Work to be completed: Reproduce the records below exactly as they appear.
# # # #
RuRhSi2 (Cm, monoclinic) / r2SCAN meta-GGA / closest Rh–Si contact distance 2.43 Å / closest Ru–Si contact distance 2.46 Å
{"compound": "Ti19O30", "space_group": "P1", "method": "r2SCAN+U", "magnetic moment per atom [μB per atom]": 0.0}
{"compound": "Ba7Ca", "space_group": "Fm-3m, #225", "method": "DFT (r2SCAN)", "magnetic moment per atom [μB per atom]": 0.0}
{"compound": "K(O2)4", "space_group": "P1, #1", "method": "r2SCAN+rVV10", "magnetic moment per atom [μB per atom]": 0.3}
{"compound": "Tl2TcCl6", "space_group": "P-3m1, #164", "method": "r2SCAN+rVV10", "magnetic moment per atom [μB per atom]": 0.0}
Simulation summary

1. Nb2W3Ta4 in P-3m1: optB88-vdW average DOS within approximately ±0.2 eV of the Fermi level 0.936 states/eV per atom
2. NiAu4Ag in P4/mmm, +3% shear strain between [100] and [001]: AM05 average DOS within approximately ±0.2 eV of the Fermi level 0.483 states/eV per atom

Calculated properties

When an In atom (neighbours O at 2.09, 2.17, 2.17, 2.23 and 2.53 Å; H at 1.86 Å; nearest metal Zn at 3.01 Å; 1.86 Å from the defect) at an O vacancy holding one H (charge +1; as H on metal; the missing O was bonded to 2 In and 1 Zn; nearest metals In at 2.1 Å, In at 2.1 Å, Zn at 2.3 Å, Ga at 2.9 Å and Zn at 3.1 Å) in InGaZnO4 (amorphous) is calculated with r2SCAN (remark: such values missed their lab check, which had only other elements; a learned potential made the glass; the structure isn't a minimum in HSE06), the ¹¹⁵In quadrupolar coupling constant C_Q is 202 MHz and the quadrupole asymmetry parameter η is 0.78.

Mg$_{4}$CuPdGe$_{2}$ (space group P$\bar{6}$m2, No. 187) was studied in PET-OMat-S (machine-learned potential) (remark: without LO-TO splitting), where its highest optical phonon frequency at Γ equals 297 cm-1.
Ti$_{4}$Pd$_{4}$AgAu$_{3}$ (space group Imm2, No. 44) was studied in PET-OMat-S (machine-learned potential) (remark: without LO-TO splitting), where its highest optical phonon frequency at Γ equals 236 cm-1.
Within PET-OMat-S (machine-learned potential), W$_{3}$Ni$_{4}$ (space group I4/mmm, No. 139) (remark: without LO-TO splitting) is found to have a highest optical phonon frequency at Γ of 253 cm-1.
Li$_{2}$HgGeTe$_{2}$S$_{2}$ (space group C2, No. 5) was studied in PET-OMAD-S+D3(BJ) (machine-learned potential) (remark: without LO-TO splitting), where its highest optical phonon frequency at Γ equals 464 cm-1.
BaSb2Nb2O9 (space group I4/mmm) was studied in MACE-MPA-0+D3(BJ) (machine-learned potential) (remark: without LO-TO splitting), where its highest optical phonon frequency at Γ equals 750 cm-1.
Al$_{3}$P$_{2}$As (space group P3m1, No. 156) was studied in PET-MAD-S 1.6 (machine-learned potential) (remark: without LO-TO splitting), where its highest optical phonon frequency at Γ equals 439 cm-1.
Within SevenNet-l3i5+D3(BJ) (machine-learned potential), CsTaSb$_{2}$O$_{8}$ (space group C2/m, No. 12) (remark: without LO-TO splitting) is found to have a highest optical phonon frequency at Γ of 871 cm-1.
Within r²SCAN, USi$_{3}$ (space group Pm$\bar{3}$m, No. 221) (remark: without LO-TO splitting) is found to have a highest optical phonon frequency at Γ of 310 cm-1.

DFT results

Crystal	Symmetry	System	expt.	Theory	Remark	Mean atomic volume [Å³/atom]
gallium antimonate (GaSbO4)	F-43m	-	-	PET-OMAD-S (machine-learned potential)	-	25.0
sodium fluoride (NaF)	P6_3/mmc	-	NaF (Fm-3m): volume 12.49 Å³/atom (341 K, diffraction)	PBEsol	-	15.0
Ag2HgBr2I2	P1	-0.75% biaxial strain in the (010) plane	-	GFN1-xTB (tight binding)	-	35.1
InGa6P7	R3m	at 4 GPa	-	GFN1-xTB (tight binding)	-	21.7
alpha-PbO2	Pbcn	-	volume 13.49 Å³/atom (diffraction)	LDA	doubtful: it relaxed to a cell whose proportions differ from the given one's by over 8%	13.1
SrNbO3	R-3c	-	SrNbO3 (Pnma): volume 13.07 Å³/atom (diffraction)	PBEsol	-	12.9
Al4ZnRu3	Pmmm	-	-	r²SCAN	-	13.5
YLaTe2F2	P2/m	-	-	PET-MAD-S 1.6 (machine-learned potential)	-	26.5
Ruddlesden-Popper ZrBa2O4	-	-	volume 17.16 Å³/atom (diffraction)	rVV10	-	17.4
CZTS (Cu2ZnSnS4)	P-42m	-	Cu2ZnSnS4 (I-4): volume 20.02 Å³/atom (293 K, diffraction)	rev-vdW-DF2	-	20.1
zinc-blende CdSe	F-43m	-	CdSe (P63mc): volume 28.05 Å³/atom (diffraction)	r²SCAN	-	28.8
LuAg2In	I4/mmm	-	-	OFR2	-	19.7
Pt2Nb	Immm	+1% uniaxial deformation along [010]	unstrained Pt2Nb (Immm): volume 15.60 Å³/atom (diffraction)	rMS-RPBEl	-	15.6
silica (SiO2)	P2_1/c	(001)-plane biaxial strain: -2.4%	unstrained SiO2 (P3221): volume 12.55 Å³/atom (diffraction)	PBEsol	-	14.3
Ta3NaK2O9	P-3m1	-	-	HSE06	-	12.5
Ga3InS6	R3	-	-	r²SCAN	-	19.2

Crystal	Symmetry	Theory	Remark	Highest Γ-point phonon frequency [cm-1]	expt.
chernovite (yttrium arsenate)	-	r2SCAN meta-GGA	without LO-TO splitting	887	highest zone-centre phonon = 888 cm⁻¹ (powder, Raman)
Li4Ge9O20	No. 5	r2SCAN meta-GGA	has imaginary modes; without LO-TO splitting	928	-
Cd2OS	I-42d	r2SCAN meta-GGA	without LO-TO splitting	436	-
MnNbS5	P21/m	r2SCAN+rVV10	has imaginary modes; without LO-TO splitting	540	-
According to transition-state theory on optB88-vdW//r2SCAN+rVV10, the reaction Ru(chd)(CO)3 → Ru(chd)(CO)2* + CO (Ru(chd)(CO)3 = tricarbonyl(1,3-cyclohexadiene)ruthenium) on a-SiO2 with an OH site density of 4.1 sites/nm² (1.45 nm² cell, gas at 10 Pa) (remark: not checked against measurements; one patch of a glass that a learned potential made; the slab has a lower form; with estimated vibrations) has a kB T² d ln k_des/dT for the gaseous product at 250 °C of 0.12 eV and a log10 of the desorption rate constant of the gaseous product in s⁻¹ at 250 °C of 12.3.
# # # #
Solution to this task:
RuRhSi2 (Cm, monoclinic) / r2SCAN meta-GGA / closest Rh–Si contact distance 2.43 Å / closest Ru–Si contact distance 2.46 Å
{"compound": "Ti19O30", "space_group": "P1", "method": "r2SCAN+U", "magnetic moment per atom [μB per atom]": 0.0}
{"compound": "Ba7Ca", "space_group": "Fm-3m, #225", "method": "DFT (r2SCAN)", "magnetic moment per atom [μB per atom]": 0.0}
{"compound": "K(O2)4", "space_group": "P1, #1", "method": "r2SCAN+rVV10", "magnetic moment per atom [μB per atom]": 0.3}
{"compound": "Tl2TcCl6", "space_group": "P-3m1, #164", "method": "r2SCAN+rVV10", "magnetic moment per atom [μB per atom]": 0.0}
Simulation summary

1. Nb2W3Ta4 in P-3m1: optB88-vdW average DOS within approximately ±0.2 eV of the Fermi level 0.936 states/eV per atom
2. NiAu4Ag in P4/mmm, +3% shear strain between [100] and [001]: AM05 average DOS within approximately ±0.2 eV of the Fermi level 0.483 states/eV per atom

Calculated properties

When an In atom (neighbours O at 2.09, 2.17, 2.17, 2.23 and 2.53 Å; H at 1.86 Å; nearest metal Zn at 3.01 Å; 1.86 Å from the defect) at an O vacancy holding one H (charge +1; as H on metal; the missing O was bonded to 2 In and 1 Zn; nearest metals In at 2.1 Å, In at 2.1 Å, Zn at 2.3 Å, Ga at 2.9 Å and Zn at 3.1 Å) in InGaZnO4 (amorphous) is calculated with r2SCAN (remark: such values missed their lab check, which had only other elements; a learned potential made the glass; the structure isn't a minimum in HSE06), the ¹¹⁵In quadrupolar coupling constant C_Q is 202 MHz and the quadrupole asymmetry parameter η is 0.78.

Mg$_{4}$CuPdGe$_{2}$ (space group P$\bar{6}$m2, No. 187) was studied in PET-OMat-S (machine-learned potential) (remark: without LO-TO splitting), where its highest optical phonon frequency at Γ equals 297 cm-1.
Ti$_{4}$Pd$_{4}$AgAu$_{3}$ (space group Imm2, No. 44) was studied in PET-OMat-S (machine-learned potential) (remark: without LO-TO splitting), where its highest optical phonon frequency at Γ equals 236 cm-1.
Within PET-OMat-S (machine-learned potential), W$_{3}$Ni$_{4}$ (space group I4/mmm, No. 139) (remark: without LO-TO splitting) is found to have a highest optical phonon frequency at Γ of 253 cm-1.
Li$_{2}$HgGeTe$_{2}$S$_{2}$ (space group C2, No. 5) was studied in PET-OMAD-S+D3(BJ) (machine-learned potential) (remark: without LO-TO splitting), where its highest optical phonon frequency at Γ equals 464 cm-1.
BaSb2Nb2O9 (space group I4/mmm) was studied in MACE-MPA-0+D3(BJ) (machine-learned potential) (remark: without LO-TO splitting), where its highest optical phonon frequency at Γ equals 750 cm-1.
Al$_{3}$P$_{2}$As (space group P3m1, No. 156) was studied in PET-MAD-S 1.6 (machine-learned potential) (remark: without LO-TO splitting), where its highest optical phonon frequency at Γ equals 439 cm-1.
Within SevenNet-l3i5+D3(BJ) (machine-learned potential), CsTaSb$_{2}$O$_{8}$ (space group C2/m, No. 12) (remark: without LO-TO splitting) is found to have a highest optical phonon frequency at Γ of 871 cm-1.
Within r²SCAN, USi$_{3}$ (space group Pm$\bar{3}$m, No. 221) (remark: without LO-TO splitting) is found to have a highest optical phonon frequency at Γ of 310 cm-1.

DFT results

Crystal	Symmetry	System	expt.	Theory	Remark	Mean atomic volume [Å³/atom]
gallium antimonate (GaSbO4)	F-43m	-	-	PET-OMAD-S (machine-learned potential)	-	25.0
sodium fluoride (NaF)	P6_3/mmc	-	NaF (Fm-3m): volume 12.49 Å³/atom (341 K, diffraction)	PBEsol	-	15.0
Ag2HgBr2I2	P1	-0.75% biaxial strain in the (010) plane	-	GFN1-xTB (tight binding)	-	35.1
InGa6P7	R3m	at 4 GPa	-	GFN1-xTB (tight binding)	-	21.7
alpha-PbO2	Pbcn	-	volume 13.49 Å³/atom (diffraction)	LDA	doubtful: it relaxed to a cell whose proportions differ from the given one's by over 8%	13.1
SrNbO3	R-3c	-	SrNbO3 (Pnma): volume 13.07 Å³/atom (diffraction)	PBEsol	-	12.9
Al4ZnRu3	Pmmm	-	-	r²SCAN	-	13.5
YLaTe2F2	P2/m	-	-	PET-MAD-S 1.6 (machine-learned potential)	-	26.5
Ruddlesden-Popper ZrBa2O4	-	-	volume 17.16 Å³/atom (diffraction)	rVV10	-	17.4
CZTS (Cu2ZnSnS4)	P-42m	-	Cu2ZnSnS4 (I-4): volume 20.02 Å³/atom (293 K, diffraction)	rev-vdW-DF2	-	20.1
zinc-blende CdSe	F-43m	-	CdSe (P63mc): volume 28.05 Å³/atom (diffraction)	r²SCAN	-	28.8
LuAg2In	I4/mmm	-	-	OFR2	-	19.7
Pt2Nb	Immm	+1% uniaxial deformation along [010]	unstrained Pt2Nb (Immm): volume 15.60 Å³/atom (diffraction)	rMS-RPBEl	-	15.6
silica (SiO2)	P2_1/c	(001)-plane biaxial strain: -2.4%	unstrained SiO2 (P3221): volume 12.55 Å³/atom (diffraction)	PBEsol	-	14.3
Ta3NaK2O9	P-3m1	-	-	HSE06	-	12.5
Ga3InS6	R3	-	-	r²SCAN	-	19.2

Crystal	Symmetry	Theory	Remark	Highest Γ-point phonon frequency [cm-1]	expt.
chernovite (yttrium arsenate)	-	r2SCAN meta-GGA	without LO-TO splitting	887	highest zone-centre phonon = 888 cm⁻¹ (powder, Raman)
Li4Ge9O20	No. 5	r2SCAN meta-GGA	has imaginary modes; without LO-TO splitting	928	-
Cd2OS	I-42d	r2SCAN meta-GGA	without LO-TO splitting	436	-
MnNbS5	P21/m	r2SCAN+rVV10	has imaginary modes; without LO-TO splitting	540	-
According to transition-state theory on optB88-vdW//r2SCAN+rVV10, the reaction Ru(chd)(CO)3 → Ru(chd)(CO)2* + CO (Ru(chd)(CO)3 = tricarbonyl(1,3-cyclohexadiene)ruthenium) on a-SiO2 with an OH site density of 4.1 sites/nm² (1.45 nm² cell, gas at 10 Pa) (remark: not checked against measurements; one patch of a glass that a learned potential made; the slab has a lower form; with estimated vibrations) has a kB T² d ln k_des/dT for the gaseous product at 250 °C of 0.12 eV and a log10 of the desorption rate constant of the gaseous product in s⁻¹ at 250 °C of 12.3.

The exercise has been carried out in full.